### WHAT YOU SHOULD DO
Reproduce the lines of the listing exactly, beginning at the top, until the line with "PbFe4As10O22 (P-1), +1%" has been reproduced too.

### RECORDED DATA
0.5625, 0.3585], ["O", "2i", 0.0422, 0.4515, 0.8462], ["O", "2i", 0.0452, 0.2059, 0.8336], ["O", "2i", 0.0657, 0.1477, 0.3135], ["O", "2i", 0.1005, 0.634, 0.6636], ["O", "2i", 0.1326, 0.9688, 0.0162], ["O", "2i", 0.1454, 0.8833, 0.2353], ["O", "2i", 0.1827, 0.9512, 0.445], ["O", "2i", 0.1933, 0.3504, 0.1645], ["O", "2i", 0.2168, 0.6331, 0.1286], ["O", "2i", 0.2217, 0.3562, 0.3955], ["O", "2i", 0.2602, 0.1421, 0.5143], ["O", "2i", 0.2926, 0.6222, 0.3183], ["O", "2i", 0.3066, 0.0913, 0.0844], ["O", "2i", 0.3747, 0.1537, 0.2571], ["O", "2i", 0.397, 0.8443, 0.9971], ["O", "2i", 0.414, 0.8663, 0.2312], ["O", "2i", 0.4221, 0.4796, 0.7268], ["O", "2i", 0.4403, 0.4102, 0.1598], ["O", "2i", 0.443, 0.7133, 0.4273], ["O", "2i", 0.4643, 0.3494, 0.9237], ["O", "2i", 0.4747, 0.9558, 0.4045], ["Pb", "2i", 0.0106, 0.7557, 0.4834]]}

PbFe4As10O22 (P-1), +1% biaxial strain in the (001) plane, other dimensions held, spin-polarized, not the ground state, relaxed in rVV10:
{"group": "P-1", "cell": {"a": 9.941, "b": 10.617, "c": 11.978, "alpha": 83.17, "beta": 66.62, "gamma": 80.78}, "sites": [["As", "2i", 0.0026, 0.941, 0.1684], ["As", "2i", 0.0231, 0.2675, 0.21], ["As", "2i", 0.0697, 0.6596, 0.0649], ["As", "2i", 0.142, 0.4586, 0.6756], ["As", "2i", 0.2902, 0.9675, 0.5296], ["As", "2i", 0.3216, 0, 0.9565], ["As", "2i", 0.3783, 0.2388, 0.3789], ["As", "2i", 0.3972, 0.5114, 0.878], ["As", "2i", 0.4066, 0.5667, 0.4062], ["As", "2i", 0.4539, 0.1682, 0.698], ["Fe", "2i", 0.2122, 0.4833, 0.2636], ["Fe", "2i", 0.2396, 0.0186, 0.2736], ["Fe", "2i", 0.3313, 0.7475, 0.1622], ["Fe", "2i", 0.396, 0.2528, 0.0921], ["O", "2i", 0.0126, 0.5632, 0.3574], ["O", "2i", 0.0521, 0.4583, 0.8467], ["O", "2i", 0.0543, 0.2105, 0.8382], ["O", "2i", 0.0581, 0.1436, 0.3146], ["O", "2i", 0.1101, 0.637, 0.6583], ["O", "2i", 0.1337, 0.9573, 0.0084], ["O", "2i", 0.141, 0.8796, 0.2349], ["O", "2i", 0.182, 0.9512, 0.4443], ["O", "2i", 0.1879, 0.3492, 0.1657], ["O", "2i", 0.2158, 0.6298, 0.1258], ["O", "2i", 0.2225, 0.3604, 0.3983], ["O", "2i", 0.2582, 0.1453, 0.5182], ["O", "2i", 0.2901, 0.6256, 0.3202], ["O", "2i", 0.2996, 0.0919, 0.0826], ["O", "2i", 0.3705, 0.1547, 0.257], ["O", "2i", 0.4009, 0.8415, 0.9952], ["O", "2i", 0.4134, 0.8684, 0.2289], ["O", "2i", 0.4202, 0.4804, 0.7221], ["O", "2i", 0.4393, 0.4091, 0.161], ["O", "2i", 0.4477, 0.7188, 0.4299], ["O", "2i", 0.4612, 0.3494, 0.9226], ["O", "2i", 0.4787, 0.9627, 0.4023], ["Pb", "2i", 0.0165, 0.7573, 0.4768]]}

### TASK SOLUTION
0.5625, 0.3585], ["O", "2i", 0.0422, 0.4515, 0.8462], ["O", "2i", 0.0452, 0.2059, 0.8336], ["O", "2i", 0.0657, 0.1477, 0.3135], ["O", "2i", 0.1005, 0.634, 0.6636], ["O", "2i", 0.1326, 0.9688, 0.0162], ["O", "2i", 0.1454, 0.8833, 0.2353], ["O", "2i", 0.1827, 0.9512, 0.445], ["O", "2i", 0.1933, 0.3504, 0.1645], ["O", "2i", 0.2168, 0.6331, 0.1286], ["O", "2i", 0.2217, 0.3562, 0.3955], ["O", "2i", 0.2602, 0.1421, 0.5143], ["O", "2i", 0.2926, 0.6222, 0.3183], ["O", "2i", 0.3066, 0.0913, 0.0844], ["O", "2i", 0.3747, 0.1537, 0.2571], ["O", "2i", 0.397, 0.8443, 0.9971], ["O", "2i", 0.414, 0.8663, 0.2312], ["O", "2i", 0.4221, 0.4796, 0.7268], ["O", "2i", 0.4403, 0.4102, 0.1598], ["O", "2i", 0.443, 0.7133, 0.4273], ["O", "2i", 0.4643, 0.3494, 0.9237], ["O", "2i", 0.4747, 0.9558, 0.4045], ["Pb", "2i", 0.0106, 0.7557, 0.4834]]}

PbFe4As10O22 (P-1), +1% biaxial strain in the (001) plane, other dimensions held, spin-polarized, not the ground state, relaxed in rVV10:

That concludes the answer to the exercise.